- This event has passed.
Soroche: On Heights and Climates
4th November 2022 6:00 PM – 7:30 PM GMT
Soroche is the word used in Colombia to describe altitude sickness. In this multidisciplinary piece, combining text, music and imagery, writer Jessica Gaitan Johannesson and musician Stephanie Lamprea explore personal and collective history in relation to the country they share a connection with – Colombia. They are joined by musician Alistair MacDonald as they, through words and sound, ask how colonial history underlines a crisis that is taking away our ability to breathe.
Speakers/Performers

Colombian-American soprano Stephanie Lamprea is an architect of new sounds and expressions as a performer, recitalist, curator, and improviser, specializing in contemporary classical repertoire.

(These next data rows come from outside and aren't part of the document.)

Orthorhombic TlCdI3 from first principles

This crystal was built from TlGeI3 (Cmcm; itself made from TlPbI3 by substitution) by replacing Ge by Cd.

We optimised the atoms and lattice with plane-wave r2SCAN in our DFT code, keeping the symmetry. We then ran the hybrid HSE06@PBE (GPAW) on the result. For comparison we relaxed it with PBE (VASP).

Computing times, on virtual CPUs of a shared Intel Xeon (Granite Rapids) server
Method | k-points | One run
r2SCAN (our DFT code) | 6×6×2 | 2.9 min on 2 CPUs
r2SCAN (VASP) | 6×6×2 | not given
PBE (VASP) | 6×6×2 | not given
TPSS (VASP) | 6×6×2 | not given
HSE06@PBE (GPAW) | 3×3×1 | not given
One run is the wall time to compute the 10-atom cell from scratch, at fixed geometry with those k-points, plus any analysis of its bands, orbitals and charges, which differs between methods.

The HSE06@PBE k-mesh misses a band edge, which was reached by a step of 0.23 eV along the r2SCAN bands. Spin-orbit coupling is left out of the properties listed below, though the crystal holds I and Tl. The formation energy's elemental references include the I2 molecule. In r2SCAN, the valence edge lies off the points of symmetry and was only roughly located, which at times puts the hole mass 10% or more off.

data_TlCdI3
_symmetry_space_group_name_H-M 'Cmcm'
_symmetry_Int_Tables_number 63
_cell_length_a 4.395
_cell_length_b 14.888
_cell_length_c 11.457
_cell_angle_alpha 90
_cell_angle_beta 90
_cell_angle_gamma 90
loop_
_atom_site_label
_atom_site_fract_x
_atom_site_fract_y
_atom_site_fract_z
Cd1 0 0 0
I1 0 0.0645 0.25
I2 0 0.3663 0.0476
Tl1 0 0.7412 0.25

Tl has 8 I at 3.43 to 3.77 Å; Cd has 6 I at 3.01 to 3.02 Å.

At 0 K, the machine-learned potential PET-MAD-S 1.6 finds no imaginary vibration in a supercell of 40 atoms.

Property | Method and value
Band gap (eV) | r2SCAN gives 2.49, HSE06@PBE gives 2.85, PBE gives 2.07
Formation energy (eV/atom) | r2SCAN gives −0.872, PBE gives −0.712
Volume per atom (Å³) | r2SCAN gives 37.49, PBE gives 38.89
Harmonic-mean hole mass (m_e) | r2SCAN gives 0.90

In r2SCAN the gap is indirect; the valence edge is mainly I p; the conduction edge is mainly Cd s and I p. LDA in our DFT code disagrees on the volume per atom, giving 33.39 Å³.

Trigonal Ga3Al3As2PSb3 from first principles

This crystal was built from GaAlAsSb (P3m1; itself made from GaSb by substitution) by replacing 33.3% of the As by P in an ordered pattern.

How was it computed?
VASP relaxed the cell in PBE, with PBE PAW potentials (Al, P, Ga_d, As, Sb), a 450 eV cutoff, Gaussian smearing of 0.02 eV. That geometry also served for the hybrid HSE06@PBE (GPAW). A copy was also relaxed with the machine-learned potential PET-MAD-S 1.6+D3(BJ).

Computing times, on virtual CPUs of a shared server
Method | k-points | One run
PBE (VASP) | 4×4×4 | not given
r2SCAN+D3(BJ) (GPAW) | 4×4×4 | 6.5 min on 4 CPUs
HSE06@PBE (GPAW) | 2×3×3 | 84 s on 4 CPUs
PET-MAD-S 1.6+D3(BJ) | n/a | under 1 s on 1 CPU
One run is the wall time to compute the 12-atom cell from scratch, at fixed geometry with those k-points, plus any analysis of its bands, orbitals and charges, which differs between methods.

The formation energy's elemental references include orthorhombic P.

Where are the atoms?
data_Ga3Al3As2PSb3
_symmetry_space_group_name_H-M 'P31m'
_symmetry_Int_Tables_number 157
_cell_length_a 7.239
_cell_length_b 7.239
_cell_length_c 6.906
_cell_angle_alpha 90
_cell_angle_beta 90
_cell_angle_gamma 120
loop_
_atom_site_label
_atom_site_fract_x
_atom_site_fract_y
_atom_site_fract_z
Al1 0 0.3237 0.9815
Ga1 0 0 0.5281
Ga2 0.3333 0.6667 0.5145
P1 0 0 0.8767
As1 0.3333 0.6667 0.8766
Sb1 0 0.33 0.3726

What does the calculation predict?
Band gap (eV): PBE gives 0.17, HSE06@PBE gives 0.73
Formation energy (eV/atom): PBE gives −0.268, PET-MAD-S 1.6+D3(BJ) gives −0.350
Volume per atom (Å³): PBE gives 26.12, PET-MAD-S 1.6+D3(BJ) gives 25.00
Bulk modulus (GPa): PBE gives 57, PET-MAD-S 1.6+D3(BJ) gives 64

The PBE gap is so narrow that the bands may be crossed or inverted.

What is known of its stability?
At 0 K, PBE finds no imaginary vibration at the zone centre.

Trained as an operatic coloratura, she uses her voice as a mechanism of avant-garde performance art, creating “maniacal shifts of vocal production and character… like an icepick through the skull” (Jason Eckardt). In 2022, Stephanie released a debut solo album, Quaking Aspen, on New Focus Recordings. A passionate educator and speaker, Stephanie has taught and performed in residency for universities across the United States and Europe including the University of California at Davis, Temple University, the Royal Birmingham Conservatoire, the Royal Conservatoire of Scotland, and the Graduate Center at the City University of New York.

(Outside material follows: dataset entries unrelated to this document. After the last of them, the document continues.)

Computed properties of Ag2Ga2SSe3 (P3m1)

This crystal was built from In2Ga2SSe3 (P3m1; itself made from GaSe by substitution) by replacing In by Ag.

GPAW relaxed the cell in PBE+D3(BJ), with GPAW's PBE PAW data sets, plane waves to 550 eV, Gaussian smearing of 0.1 eV, D3(BJ) dispersion.

Computing times, on virtual CPUs of a shared Intel Xeon (Granite Rapids) server
Method | k-points | One run
PBE+D3(BJ) (GPAW) | 11×11×2 | 3.3 min on 2 CPUs
HSEsol (our DFT code) | 6×6×1 | not given
One run is the wall time to compute the 8-atom cell from scratch, at fixed geometry with those k-points, plus any analysis of its bands, orbitals and charges, which differs between methods.

A machine-learned potential finds that this structure, once disturbed, distorts and gains at least 227 meV per atom. The density of states is a broadened average over interpolated bands, and can be 20% or more from the value at the Fermi level itself. In a related crystal, the density of states at E_F still moved on a denser k-mesh. The formation energy's elemental references include the S8 molecule.

Formation energy (eV/atom): PBE+D3(BJ) gives −0.001
Volume per atom (Å³): PBE+D3(BJ) gives 24.12
Density of states at E_F (states/eV per atom): PBE+D3(BJ) gives 0.72

It has no band gap in PBE+D3(BJ), and the states at the Fermi level are mainly Se p and Ag d. LDA in our DFT code has no result, as its relaxation didn't settle in 14 steps.

data_Ag2Ga2SSe3
_symmetry_space_group_name_H-M 'P3m1'
_symmetry_Int_Tables_number 156
_cell_length_a 3.862
_cell_length_b 3.862
_cell_length_c 14.939
_cell_angle_alpha 90
_cell_angle_beta 90
_cell_angle_gamma 120
loop_
_atom_site_label
_atom_site_fract_x
_atom_site_fract_y
_atom_site_fract_z
S1 0.3333 0.6667 0.096
Ga1 0 0 0.1615
Ga2 0.3333 0.6667 0.6681
Se1 0 0 0.5906
Se2 0.3333 0.6667 0.4057
Se3 0 0 0.9113
Ag1 0.3333 0.6667 0.8366
Ag2 0 0 0.3301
Computed properties of LiAgHgSiSe4 (Pc)

This crystal was derived from Cu2HgSiSe4 (Pmn21) by replacing Cu by Li, then replacing 50% of the Li by Ag in an ordered pattern.

Method
We optimised the atoms and lattice with plane-wave PBEsol in VASP, keeping the symmetry. We then ran the hybrid HSE06 (VASP) on the result. For comparison we relaxed it with the machine-learned potential PET-MAD-S 1.6.

Computing times, on virtual CPUs of a shared AMD EPYC server
Method | k-points | One run
PBEsol (VASP) | 3×4×4 | 4.4 min on 2 CPUs
r2SCAN (VASP) | 3×4×4 | 5.2 min on 4 CPUs
TM (VASP) | 3×4×4 | 5.2 min on 4 CPUs
M06-SX (VASP) | 2×2×2 | 4.4 min on 16 CPUs
HSE06 (VASP) | 2×2×2 | 3.4 min on 16 CPUs
PET-MAD-S 1.6 | n/a | under 1 s on 1 CPU
One run is the wall time to compute the 16-atom cell from scratch, at fixed geometry with those k-points, plus any analysis of its bands, orbitals and charges, which differs between methods.

Spin-orbit coupling is left out of the properties listed below, though the crystal holds Hg.

Properties
Property | Method and value
Band gap (eV) | PBEsol gives 0.76, HSE06 gives 1.80
Formation energy (eV/atom) | PBEsol gives −0.476, PET-MAD-S 1.6 gives −0.586
Volume per atom (Å³) | PBEsol gives 24.40, PET-MAD-S 1.6 gives 25.02
Bulk modulus (GPa) | PET-MAD-S 1.6 gives 41

In PBEsol the gap is direct; the valence edge is mainly Se p and Ag d; the conduction edge is mainly Se s, Hg s and Se p.

Stability
At 0 K, PET-MAD-S 1.6 finds no imaginary vibration in a supercell of 32 atoms.

Structure
data_LiAgHgSiSe4
_symmetry_space_group_name_H-M 'Pc'
_symmetry_Int_Tables_number 7
_cell_length_a 6.786
_cell_length_b 7.163
_cell_length_c 10.505
_cell_angle_alpha 90
_cell_angle_beta 130.13
_cell_angle_gamma 90
loop_
_atom_site_label
_atom_site_fract_x
_atom_site_fract_y
_atom_site_fract_z
Si1 0.492 0.6749 0.0011
Ag1 0.2582 0.1763 0.7511
Li1 0.7413 0.1751 0.2415
Se1 0.8178 0.3062 0.4898
Se2 0.3901 0.3725 0.0042
Se3 0.6176 0.1634 0.7313
Se4 0.1446 0.1671 0.2741
Hg1 0.9997 0.361 0.007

Jessica Gaitán Johannesson is a Swedish/Colombian writer and climate justice activist based in Edinburgh. Her work focuses on the multiplicity of identity and belonging. Her debut novel How We Are Translated (2021) was longlisted for the Desmond Elliott Prize and her essay collection The Nerves and Their Endings: Essays on crisis and response is published in August 2022. She was Wasafiri Magazine’s Writer-in-Residence for 2021-22, delivering workshops on writing and climate justice. She works as Digital Campaigns Manager for Lighthouse Books, Edinburgh’s radical bookshop, highlighting the meeting point, and frictions, between reading, writing and change-making.

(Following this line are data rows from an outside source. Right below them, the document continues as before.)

Ta5Pb (Cmmm)

Ta5Pb was built from Nb5Sn (Cmmm) by replacing Sn by Pb, then replacing Nb by Ta.

Method
We optimised the atoms and lattice with plane-wave r2SCAN in our DFT code, keeping the symmetry. For comparison we relaxed it with the hybrid HSE06 (our DFT code), PBEsol (our DFT code) and the machine-learned potential PET-MAD-S 1.6.

Computing times, on virtual CPUs of a shared AMD EPYC server
Method | k-points | One run
r2SCAN (our DFT code) | 8×8×10 | 70 s on 1 CPU
r2SCAN (VASP) | 8×8×10 | not given
PBEsol (our DFT code) | 8×8×10 | 41 s on 1 CPU
r2SCAN+SOC (our DFT code) | 8×8×10 | 97 s on 2 CPUs
TM (VASP) | 8×8×10 | not given
HSE06 (our DFT code) | 7×7×8 | 50 s on 6 CPUs
HSEsol (our DFT code) | 7×7×8 | 46 s on 6 CPUs
PET-MAD-S 1.6 | n/a | under 1 s on 1 CPU
One run is the wall time to compute the 6-atom cell from scratch, at fixed geometry with those k-points, plus any analysis of its bands, orbitals and charges, which differs between methods.

HSE06 tends to make a metal's bands too wide and its moments too large, so a GGA is often nearer to measurement. The density of states is a broadened average over interpolated bands, and can be 20% or more from the value at the Fermi level itself.

Structure
The crystal is orthorhombic, Cmmm (No. 65), with a = 4.659 Å, b = 13.791 Å, c = 3.509 Å. Its sites are Ta 2a (0, 0, 0), 4i (0, 0.3240, 0), 4j (0, 0.1628, 1/2); Pb 2c (0, 1/2, 1/2).

Stability
At 0 K, PBEsol finds no imaginary vibration at the zone centre. In r2SCAN it is unstable against its elements.

Properties
Property | r2SCAN | HSE06 | PBEsol | PET-MAD-S 1.6
Formation energy (eV/atom) | 0.127 | 0.078 | 0.147 | 0.139
Volume per atom (Å³) | 18.79 | 18.77 | 18.43 | 18.75
Bulk modulus (GPa) | n/a | 191 | 189 | 161
Density of states at E_F (states/eV per atom) | 0.63 | 0.47 | 0.72 | n/a
Shear modulus (GPa) | n/a | 77 | 65 | 55
Debye temperature from elasticity (K) | n/a | 272 | 251 | 230
Highest phonon at Γ (cm⁻¹) | n/a | 191 | 192 | 185

It has no band gap in r2SCAN, and the states at the Fermi level are mainly Ta d. It has none in HSE06 or HSEsol either.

Alistair MacDonald is a composer, performer and sound artist. He has been designing his own computer-based sound processing instruments/environments for more than 20 years, to create uniquely rich, spatialised music and sound. Often collaborative his work encompasses composing, field recording, live electronics, interactivity and improvisation. He makes standalone electroacoustic works, music for instruments and voices, music and sound design for dance, film and installation. He is Professor and director of the Electroacoustic Studios at the Royal Conservatoire of Scotland.
This event will be chaired by Andrés N. Ordorica.